BB&T can't grow organically. The ONE and only thing they have a real talent for that others don't is buying and converting $1-$10 billion banks. There are hundreds of community banks that are being pressured by FDIC who would like to plug into the BBT network. That's their only option!
it is not that they can't grow organically, they just choose not to (or are too stupid in credit). They want more spread, more collateral, more covenants, more cross selling, more something for nothing and if they cannot get it from their traditional base of retail borrowers (who are now all broke) they wont make any loans...and they then sweat all their legacy borrowers to pay off their existing loans. King calls it "lending to creditworthy borrowers", but rather it should be called "welfare for banks" or "the Sopranoization of the banking industry".
Purchase of the good bbx loans, deposits and their 78 branches has a nice return - "comfortably in excess of 15%"and will now give bbt a major presence in southeast Florida. Bbt has an excellent presentation of the bbx purchase on their website. The loans were marked 7% and I suspect we'll see some positive accretion from the loan mark. I think we'll see bbt make additional acquisitions of small banks of this magnitude as long as bank prices remain below tbv. The ffch community bank I mentioned has very similiar characteristics vs. bbx - 75 branches located on coastal sc, $2 billion in loans, $3 billion in deposits, currently selling at 2/3 tangible book value. This makes much better sense than taking on all the bad loans and related liabilities such as the rbc purchase by pnc. This is one reason I support Kelly King even though I think his compensation is high but in line with the industry.
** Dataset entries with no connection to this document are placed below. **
Simulation summary

r²SCAN+D3(BJ)-ATM run on Sc₈C₅ (space group C2/m, #12), neutral vacant Sc site (site 3 of 3), calculated in a cell of 26 atoms finished: electronic density of states near the Fermi level (within about 0.4 eV) = 0.357 states/eV per atom
optB88-vdW run on luzonite (Cu₃AsS₄), substitutional Cd impurity at the As site, on 1 of 4 sublattice sites finished: electronic density of states near the Fermi level (within about 0.4 eV) = 0.462 states/eV per atom
r²SCAN run on V₆RuCo (space group Pm3̄, #200), substitutional Ir impurity at the Co site, on 1 of 4 sublattice sites finished: electronic density of states near the Fermi level (within about 0.4 eV) = 0.806 states/eV per atom
GGA-PBEsol run on Pd₂CuAl (space group I4/mmm, #139), substitutional Fe impurity at the Pd site, dopant: Fe, 6.25% finished: electronic density of states near the Fermi level (within about 0.4 eV) = 0.332 states/eV per atom, spin polarization P close to the Fermi level = -23.67 %, total magnetic moment per cell = 1.679 Bohr magnetons, largest atomic spin magnetic moment = 2.130 Bohr magnetons
HISS run on TaNb2CN2 (space group P3m1), Se substituting for C (site 1 of 2), 1 in 8 finished: electronic density of states near the Fermi level (within about 0.4 eV) = 0.229 states/eV per atom
HSE run on Ta₂Mo₃ (space group I4/mmm, #139) finished: electronic density of states near the Fermi level (within about 0.4 eV) = 0.477 states/eV per atom
BEEF-vdW run on MnRh4NiGa2 (space group P4/mmm), neutral Ga vacancy (site 1 of 2), 32-atom cell finished: electronic density of states near the Fermi level (within about 0.4 eV) = 0.855 states/eV per atom, spin polarization P close to the Fermi level = 5.19 %, total magnetic moment per cell = 24.18 Bohr magnetons, largest atomic spin magnetic moment = 3.497 Bohr magnetons
GGA-PBEsol run on NiAs-type IrSn (space group P6₃/mmc, #194), substitutional Sb impurity at the Ir site, dopant: Sb, 5.56% finished: electronic density of states near the Fermi level (within about 0.4 eV) = 0.460 states/eV per atom
optB86b-vdW run on LaCu₃ (space group P6₃/mmc, #194) finished: electronic density of states near the Fermi level (within about 0.4 eV) = 0.604 states/eV per atom
LDA+SOC run on U2Fe2Sn (space group P4/mbm), In substituting for Sn, 25% In (remark: doubtful: the average over energy may be far from the value at the Fermi level itself, and can even change the other way) finished: electronic density of states near the Fermi level (within about 0.4 eV) = 1.589 states/eV per atom
HSE run on Ba₂Rh₃IrSn₄ (space group P4̄m2, #115), substitutional Cd impurity at the Sn site (site 2 of 3), on 1 of 16 sublattice sites finished: electronic density of states near the Fermi level (within about 0.4 eV) = 0.453 states/eV per atom
r²SCAN run on Ag₃BiS₂Se₂ (space group P1, #1) finished: electronic density of states near the Fermi level (within about 0.4 eV) = 0.539 states/eV per atom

First-principles data

According to HSE06, Pd2S3 in Pmmn has a size of the change in the HSE06 band gap for 1% of stretch in the plane of 62.4 meV.

At the derived from the RPA on the spins' coupling (on r²SCAN+U's orbitals) level, Al2VS4 in P-3m1 shows a lead of the best antiparallel order over parallel spins by the RPA of 74 meV per magnetic atom.

At the r²SCAN level, CePdSn in Pnma shows a net moment of 0.00 μB/atom.

At the r²SCANh level, MgB2O4 in C2/c shows a net moment of 0.00 μB/atom.

According to r²SCAN+U, BaCrF7 in P21/c (remark: the magnetic order is undecided) has a largest atomic moment of 1.29 μB, a magnetisation of 0.18 T, a size of the spin polarisation at Fermi level of 100 % and a lead of parallel spins over the best other order of 1 meV per magnetic atom.

At the r²SCAN level, TiV2C2(01-15) surface in R-3m shows a surface energy of 2.26 J/m2.

According to r²SCAN+rVV10, 1T-PtS2 has a shear modulus of 35 GPa and a Young's modulus of 86 GPa.

At the r²SCAN level, CsClO4 in Pnma shows a bulk modulus of 15 GPa. In experiments on CsClO4 (Pnma), the bulk modulus is 15 GPa.

According to r²SCAN+rVV10, wurtzite CdSe has a net moment of 0.00 μB/atom.

At the r²SCAN level, the (001) surface of Fe3Pd13 in Amm2 shows a surface energy of 1.76 J/m2.

At the HSE06 level, Sc4C3 in I-43d shows a theoretical least direct gap of 1.01 eV.

According to r²SCAN+rVV10, CsAl3(Se2O5)3(SeO3)2 in P-62c has a volume of 14.6 Å³/atom. In experiments on it, the volume is 14.72 Å³/atom (293 K, diffraction).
First-principles data

decomposition of surface-bound MoF₆ to surface-bound MoF₅ and fluorine adatom on Mo(110) by harmonic transition-state theory on optB88-vdW//rev-vdW-DF2 (remark: the same calculation in rev-vdW-DF2 missed its lab check on barriers; an adsorbed state has a lower form, perhaps behind a barrier; the saddle is mainly another motion than the bond's breaking) → log10 of the forward rate constant in s⁻¹ (200 °C) 6.7, log10 of the forward rate constant in s⁻¹ (300 °C) 7.8, log10 of the forward rate constant in s⁻¹ (400 °C) 8.6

DFT results

Formula & Symmetry & System & Theory & Remark & Result \\
\hline
orthorhombic GaNiYb(001) slab & Pnma & 11.0 Å film & HSE & - & theoretical energy band gap 0.00 eV \\
La2H2Cl3I & P3m1 & neutral Cl interstitial, 32-atom cell & r²SCAN+D3(BJ) & - & total magnetization of the cell 1 μB; highest spin moment of any atom 0.413 μB \\
monoclinic C$_{3}$Nb$_{2}$Zr$_{2}$(001) slab & C2/m & 5.3 Å film & r²SCAN & - & DOS within ~0.2 eV of E$_{F}$ 0.637 states/eV per atom \\
cubic Al$_{2}$COSc$_{6}$ & Fm$\bar{3}$m & point defect Al$_\text{i}^{0}$, 30-atom cell & r²SCAN & - & DOS within ~0.4 eV of E$_{F}$ 0.497 states/eV per atom \\
rhombohedral AlBaCaPt & R3m & point defect K$_\text{Ba}$, 1 in 7 & GGA-PBEsol & - & substitution energy 0.69 eV \\
monoclinic BiS$_{6}$Sc$_{3}$ & P2$_{1}$/m & - & LDA & - & theoretical E$_{g}$^dir 1.361 eV \\
trigonal Ca$_{2}$RaSb$_{2}$ & P$\bar{3}$m1 & - & DD-r²SCANH & - & theoretical widest gap in the density of states around E$_{F}$ 2.275 eV; theoretical energy of the lowest unoccupied state relative to the highest occupied state 2.275 eV \\
orthorhombic As$_{4}$Y$_{3}$Zr & Cmmm & point defect P$_\text{As}$ (next to 4 Y and 2 Zr), 1 in 16 & GGA-PBEsol & - & DOS within ~0.4 eV of E$_{F}$ 0.261 states/eV per atom \\
monoclinic LaNa$_{2}$S$_{4}$Y & P2/m & - & vdW-DF2 & - & volume 25.3 Å³ per atom \\
tetragonal BiRuSc$_{2}$ & P4/mmm & - & GGA-PBEsol & - & volume 20.5 Å³ per atom \\
orthorhombic Co$_{5}$IrRh$_{2}$ & C222$_{1}$ & - & GGA-PBEsol & - & volume 11.7 Å³ per atom \\
Ag5Se4 & I4/m & - & PET-MAD-S 1.6 (machine-learned potential) & without LO-TO splitting & highest phonon wavenumber at q = 0 (without LO–TO splitting) 225 cm^-1 \\
TiMnCoSn & F-43m & - & HSE & - & theoretical widest gap in the density of states around E$_{F}$ 0.982 eV; theoretical energy of the lowest unoccupied state relative to the highest occupied state 0.982 eV \\
trigonal ordered Ge$_{1.75}$Si$_{0.25}$C & P3m1 & point defect Si$_\text{Ge}^{0}$ (site 5 of 7), 36-atom cell, from the pure elements & PET-OMAD-S (machine-learned potential) & - & E$_{f}$ -0.51 eV \\
tetragonal Pt$_{8}$Zr(100) slab & I4/mmm & 8.4 Å film & HSE & doubtful & DOS within ~0.2 eV of E$_{F}$ 0.751 states/eV per atom \\
Fr2KAlCl6 & Fm-3m, no. 225 & (110) facet, 15.0 Å thin film & N12-SX & - & valence band maximum below the vacuum level 7.05 eV \\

{"compound": "monoclinic Ag1 Ba1 F6 Mg1", "space_group": "C2/m", "method": "DFT (r2SCAN)", "elastic stiffness constant C46 [GPa]": -4.7}
{"compound": "chalcopyrite-type NaPN2", "method": "DFT (r2SCAN)", "elastic stiffness constant C11 [GPa]": 311, "elastic stiffness constant C12 [GPa]": 42.2, "elastic stiffness constant C13 [GPa]": 105, "elastic stiffness constant C33 [GPa]": 175, "elastic stiffness constant C44 [GPa]": 125, "elastic stiffness constant C66 [GPa]": 71.7}
{"compound": "Cu2V6O15", "space_group": "P-1", "method": "r2SCAN+U", "elastic stiffness constant C24 [GPa]": 22.7, "elastic stiffness constant C25 [GPa]": -0.6, "elastic stiffness constant C26 [GPa]": -2.1, "elastic stiffness constant C34 [GPa]": 16.8, "elastic stiffness constant C35 [GPa]": 4.5, "elastic stiffness constant C36 [GPa]": -5.4}
{"compound": "monoclinic Ca1 Cr1 O5 Si1", "space_group": "C2/c", "method": "r2SCAN+U", "elastic stiffness constant C46 [GPa]": 26.4}
{"compound": "AgZn3Ga12", "space_group": "C2/m", "method": "DFT (r2SCAN)", "remark": "elastically unstable", "elastic stiffness constant C46 [GPa]": 0.4}
{"compound": "monoclinic Mo1 Zr5", "space_group": "C2/m", "method": "DFT (r2SCAN)", "elastic stiffness constant C11 [GPa]": 156, "elastic stiffness constant C12 [GPa]": 65.2, "elastic stiffness constant C13 [GPa]": 66.9, "elastic stiffness constant C22 [GPa]": 180, "elastic stiffness constant C23 [GPa]": 70.5, "elastic stiffness constant C33 [GPa]": 145}
{"compound": "trigonal C2 K2 Pt1", "space_group": "P-3m1", "method": "DFT (r2SCAN)", "elastic stiffness constant C11 [GPa]": 42.1, "elastic stiffness constant C12 [GPa]": 19.3, "elastic stiffness constant C13 [GPa]": 10.0, "elastic stiffness constant C33 [GPa]": 352, "elastic stiffness constant C44 [GPa]": 6.2, "elastic stiffness constant C14 [GPa]": -3.4}
{"compound": "BiCuW2O8", "space_group": "P-1", "method": "DFT (r2SCAN)", "elastic stiffness constant C11 [GPa]": 162, "elastic stiffness constant C12 [GPa]": 86.4, "elastic stiffness constant C13 [GPa]": 49.2, "elastic stiffness constant C22 [GPa]": 220, "elastic stiffness constant C23 [GPa]": 77.5, "elastic stiffness constant C33 [GPa]": 109}
{"compound": "cubic La3 O1 Y1", "space_group": "Pm-3m", "method": "r2SCAN+rVV10", "elastic stiffness constant C11 [GPa]": 83.7, "elastic stiffness constant C12 [GPa]": 40.4, "elastic stiffness constant C44 [GPa]": 37.3}
{"compound": "cubic C1 Cr3 Mo3", "space_group": "Fd-3m", "method": "DFT (r2SCAN)", "elastic stiffness constant C11 [GPa]": 400, "elastic stiffness constant C12 [GPa]": 125, "elastic stiffness constant C44 [GPa]": 114}
{"compound": "triclinic Ca1 K2 O7 V2", "space_group": "P-1", "method": "DFT (r2SCAN)", "elastic stiffness constant C11 [GPa]": 73.5, "elastic stiffness constant C12 [GPa]": 12.1, "elastic stiffness constant C13 [GPa]": 27.2, "elastic stiffness constant C22 [GPa]": 73.9, "elastic stiffness constant C23 [GPa]": 17.5, "elastic stiffness constant C33 [GPa]": 72.9}
{"compound": "tetragonal Bi2 Cl1 O4 Y1", "space_group": "P4/mmm", "method": "DFT (r2SCAN)", "elastic stiffness constant C11 [GPa]": 180, "elastic stiffness constant C12 [GPa]": 96.3, "elastic stiffness constant C13 [GPa]": 31.4, "elastic stiffness constant C33 [GPa]": 90.5, "elastic stiffness constant C44 [GPa]": 23.0, "elastic stiffness constant C66 [GPa]": 91.8}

Bbt also has a good presentation of the bank's 4th qtr. outlook on their website - dated 10/26. Note the comments made on loan and deposit growth and credit costs. Also, note that they now say that early stage delinquencies have returned to their 2006 level when bbt bad loan expense was about 50 bsp per year. Based on their mix of loans their normal bad loan expense will probably settle in the range of 60 to 80 bsp as noted by King.
Credit Suisse and the other bank analysts need to revised their 2012 forecasts because the foreclosed property expense in 2012 is essentially unchanged vs. 2011. I suspect Clark Starnes will provide further clarity on this in his presentation.